Apple Inc. is getting the most attention because it has over $260 billion overseas and has stated it expects to pay $38 billion in repatriation tax—indicating that it would bring most of its cash and investments back to the US. While this tax inflow will certainly help the budget, it is a one time item.
Impact on Corporate Earnings
Currently there is nothing on the horizon that is signalling an economic slowdown or recession at home or abroad. The data shows that a record low number of nations are currently in recession. The global economy is accelerating at a pace that has not been seen in over a decade. Barring an unexpected event that shocks the global economy, 2018 will be the strongest year for globally synchronized economic growth since the 1950s. Even if critics of the Trump tax cuts prove to be correct, the underlying economic momentum will continue to power the economy forward. This will in turn help to increase corporate profits.

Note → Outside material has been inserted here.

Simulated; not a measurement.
{"formula": "W2Ru5GaB2", "space_group": "P4/mbm", "property": "Mössbauer parameters", "of": {"nucleus": "99Ru"}, "method": {"name": "r²SCAN", "program": "dft", "known_error": "In our tests its isomer shifts missed 11 measured ones by 0.06 mm/s on average, of a range of 1.9."}, "notes": ["The parameters are for atoms at rest. Velocities are for the γ ray of 89.4 keV. The coupling is eQVzz, for the excited level's tabulated quadrupole moment Q of +231 mb (Stone, IAEA, INDC(NDS)-0833, 2021). A site's number counts its element's sites in the structure's order.", "The isomer shift is against Ru metal, from the density at the nucleus by a straight line that is fitted to the measured shifts of 11 sites. Four of those are complex ions, which we calculated in salts of our own choice. We haven't compared this nucleus's calculated couplings with measured ones.", "Spin–orbit coupling is left out, which can move the gradients at and beside W. In our tests it moved some heavy elements' by next to nothing, and Bi's in Bi₂Se₃ by over half."], "structure": {"cell": {"a": 9.253, "c": 2.892}, "sites": [["W", "4g", 0.1784, 0.6784, 0], ["Ru", "2c", 0, 0.5, 0.5], ["Ru", "8j", 0.0675, 0.2162, 0.5], ["Ga", "2a", 0, 0, 0], ["B", "4g", 0.3747, 0.8747, 0]], "relaxed_in": "r²SCAN", "starting_structure": "a calculated one from the Alexandria database"}, "values": {"sites": {"Ru1": {"isomer_shift_mm_per_s": -0.09, "quadrupole_coupling_mm_per_s": 0.24, "Vzz_1e21_V_per_m2": 3.04, "asymmetry": 0.05, "Vzz_axis": "along c"}, "Ru2": {"isomer_shift_mm_per_s": -0.25, "quadrupole_coupling_mm_per_s": 0.24, "Vzz_1e21_V_per_m2": 3.13, "asymmetry": 0.52, "Vzz_axis": "at right angles to c"}}, "mean_isomer_shift_mm_per_s": -0.22}, "ground_state": {"method": "r²SCAN", "program": "dft", "energy_above_hull_meV_per_atom": 0, "magnetic_order": "none"}, "notes_on_the_results": {"notes": ["By Löwdin's projections, Ru1's d orbitals hold 7.21 electrons, and dxy + dx²−y² − (dxz + dyz)/2 − dz² is +0.02, with z along the axis of Vzz; Ru2's d orbitals hold 7.31 electrons, and dxy + dx²−y² − (dxz + dyz)/2 − dz² is +0.04, with z along the axis of Vzz. These counts move charge from anions to cations, so they compare only between sites with like neighbours, and to about 0.03 electron. A positive imbalance makes Vzz more positive, but uneven p orbitals, which aren't counted, often outweigh it."]}, "run_times": {"this_property": ["r²SCAN single point with electric field gradients, 2 runs (20 atoms): 38 s (750 k-points) and 43 s (352 k-points) on 16 vCPUs (Intel Xeon).", "r²SCAN single point (20 atoms, 352 k-points): 24 s on 16 vCPUs (Intel Xeon).", "Together these used 28 vCPU-minutes."]}}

Our main concern about the tax cut seems to be an issue that never seems to get the attention it deserves and that is the US budget deficit. Even before the tax cut, the path towards higher interest rates was clear. The tax cut only raises the interest rate forecast which means the US debt becomes more expensive to carry. Further, interest rate increases can often act as a brake on the economy – far surpassing the stimulus from the tax cut. For these reasons, we think it is important to balance the short-term positives of tax reform against the potential of long-term negatives.